Sunday 28 April 2013

Led Zeppelin IV - Eric Davis

I finally read this book in the 33 1/3 series after hearing those Zep trax in the films Argo and Silver Linings Playbook. Surprisingly I got through a book of 170 pages written about 1 LP. Surprising as my favourite template for LP reviews is Greil Marcus's appendix to Stranded. The appendix is basically 2 sentence reviews of hundreds of records that didn't make into the main body of the text. He once noted he loved doing that but perhaps prior knowledge was required to fully understand them. Considering we're in the age of info-overload this seems like a perfectly valid way to analyse Albums today. The kind of information in a normal media review is usually padded out with this type of background/prior knowledge anyway, so who needs another one. Every time Nick Cave puts out a record I have to wade through his immense history, usually in the Sunday supplements, before we get to the few words about his new LP. This has got to the point where I just scan to the new info or sometimes I just give up all together. So Eric Davis you've done well to get me through your 170 pages. Admittedly I didn't know that much about Led Zeppelin, their history and what they were on about.
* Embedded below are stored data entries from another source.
Simulation summary

Compound & Space group & Case & Theory & Remark & Result \\
\hline
CrN2(0001) slab & P6_3/mmc, no. 194 & terminated by N over Cr, from the bulk band edges & hybrid DFT (HSE06) & - & ionization potential 7.17 eV \\
alpha-quartz SiO2 & P3_221, no. 154 & vacancy on the silicon sublattice adjacent to a fluorine-on-oxygen substitution & hybrid DFT (HSE06) & - & total magnetic moment in charge state +1 0 μ_B; total magnetic moment in charge state 0 1 μ_B; total magnetic moment in charge state -1 0 μ_B; total magnetic moment in charge state -2 1 μ_B \\
CuNi2Ba2 & R-3m, no. 166 & - & r²SCAN+rVV10 & - & energy per unit area required to peel a layer from the bulk 38.7 meV/Å²; exfoliation energy E_exf 118 meV atom⁻¹; exfoliation energy E_exf referenced to a more stable stacking sequence 40.6 meV/Å²; Fermi-level DOS of the isolated layer 0.63 per eV per atom; work function of the layer 2.77 eV \\
ZnO & - & Sb migration by the interstitial mechanism, wurtzite, charge +3 & RPA+ on HSE06's orbitals & In r2SCAN a form with the displaced host atom further from the guest, or the host further rearranged, lies up to 0.3 eV below the lowest compact form; this method missed its lab check & (0 0 1) in-plane migration barrier 1.05 eV \\
zircon-type HfSiO4 & - & interstitial nickel diffusion, q = 0 & hybrid DFT (HSE06) & this method missed its lab check & migration energy barrier in the [0 0 1] direction 0.16 eV \\
orthorhombic MgGeN2 & Pna21 & Li on Mg's site, in the growth that favours it most & r²SCAN with HSE06 band edges & further charges may be stable & formation energy at the VBM for charge state 0 2.53 eV; formation energy at the VBM for charge state -1 3.56 eV \\
Zn2HgMgSe4 & I-42m, no. 121 & hydrogen interstitial & r²SCAN+rVV10 with HSE06 band edges & - & (−/+) transition level above the valence band 1.61 eV; (−/+) transition level below the conduction band 0.36 eV \\
In2Te2Se & Cc & Te on Se's site, in the growth that favours it most & r²SCAN+rVV10 with HSE06 band edges & - & formation energy at the VBM for charge state +2 0.96 eV; formation energy at the VBM for charge state +1 0.08 eV; formation energy at the VBM for charge state 0 -0.01 eV \\
PtCe(001) slab & Cmcm, no. 63 & terminated by PtCe over PtCe & DFT (r2SCAN) & - & surface energy 1.18 J/m2 \\
Al3Ni2Nd & P6/mmm, no. 191 & neutral vacancy on the neodymium sublattice, Nd-rich conditions & DFT (r2SCAN) & - & defect formation energy 4.78 eV \\
stillwellite-type LaGeBO5 & P3_1, no. 144 & fluorine-on-oxygen substitution, 3a (0.55, 0.39, 0.66) & hybrid DFT (HSE06) & - & (−/+) transition level above the valence band 3.43 eV; (−/+) transition level below the conduction band 2.67 eV \\
BaPt2Sb2 & C2/m & (110) surface, ending in Sb over BaPtSb & DFT (r2SCAN) & - & workfunction 3.78 eV \\
Ga2Cu2Se3S(11-1) slab & C2, no. 5 & terminated by GaSe2 over Cu, from the bulk band edges & hybrid DFT (HSE06) & - & ionization potential 5.72 eV \\
InSiTe3 & P-31m, no. 162 & vacancy on the silicon sublattice & r²SCAN+rVV10 with HSE06 band edges & further charges may be stable & zero-phonon energy for hole capture at a centre of charge -2 0.48 eV; Franck-Condon shift dFC for capture of a hole by a center of charge -2 0.07 eV; peak emission energy Eem for hole capture at charge -2 (if radiative) 0.42 eV; emission linewidth at 300 K for hole capture by the -2 charge state 0.14 eV \\
rhombohedral BiI3 & - & bismuth interstitial, atomic chemical potentials pinned by the products of host decomposition & r²SCAN+rVV10 with HSE06 band edges & further charges may be stable & formation energy at the VBM for charge state +3 -3.81 eV; formation energy at the VBM for charge state +2 -1.88 eV; formation energy at the VBM for charge state +1 0.07 eV; formation energy at the VBM for charge state 0 1.88 eV; formation energy at the VBM for charge state -1 3.41 eV \\
In3ZnPd2La3(11-21) slab & P-62m, no. 189 & terminated by half a plane of ZnIn over 2 Pd and, on the other side, terminated by half a plane of ZnIn over La & DFT (r2SCAN) & - & averaged surface energy E_surf 1.00 J/m2; tensile surface stress averaged over both faces and all in-plane directions 0.9 N/m \\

I don't need to say anything about Led Zeppelin IV except I cant believe how much I enjoy it. For a large part of my life they were the enemy, everything worth hating about rock. This stance of course was residue from the punk/post-punk/new pop eras. I guess this all started to erode in the late 80s. I was very confused when Thurston Moore of Sonic Youth in a Juke magazine (Aussie equivalent of NME, MM & Sounds) article said he was re buying old Led Zep LPs. I think though I started to cross the line when I could no longer deny how fucking great Jane's Addiction were and bought their classic Ritual De Lo habitual. Some how I could put it down to their mix of Zep rock and post-punk/hardcore/pop flavas. I was yet to be convinced that you could listen to a Zeppelin LP in all seriousness though.

I didn't really like the more trad Zep influenced bands like Soundgarden etc so it was ok. My Phobia & denial continued despite kinda digging the Dazed & Confused film clip which was frequently played on Rage from the late 80s onward. 6 or 7 years ago I thought 'if i can be massively into the first 4 Black Sabbath albums surely I can let go of my Led Zeppelin prejudice. They must be bloody good'. In a record shop I found II, III, IV and Houses of the Holy for 5 bucks each. II was the one for a couple of years. Then III & IV took my fancy then the levee broke and it was all over. I was finally emancipated from the narrow minded anti dinosaur dogma.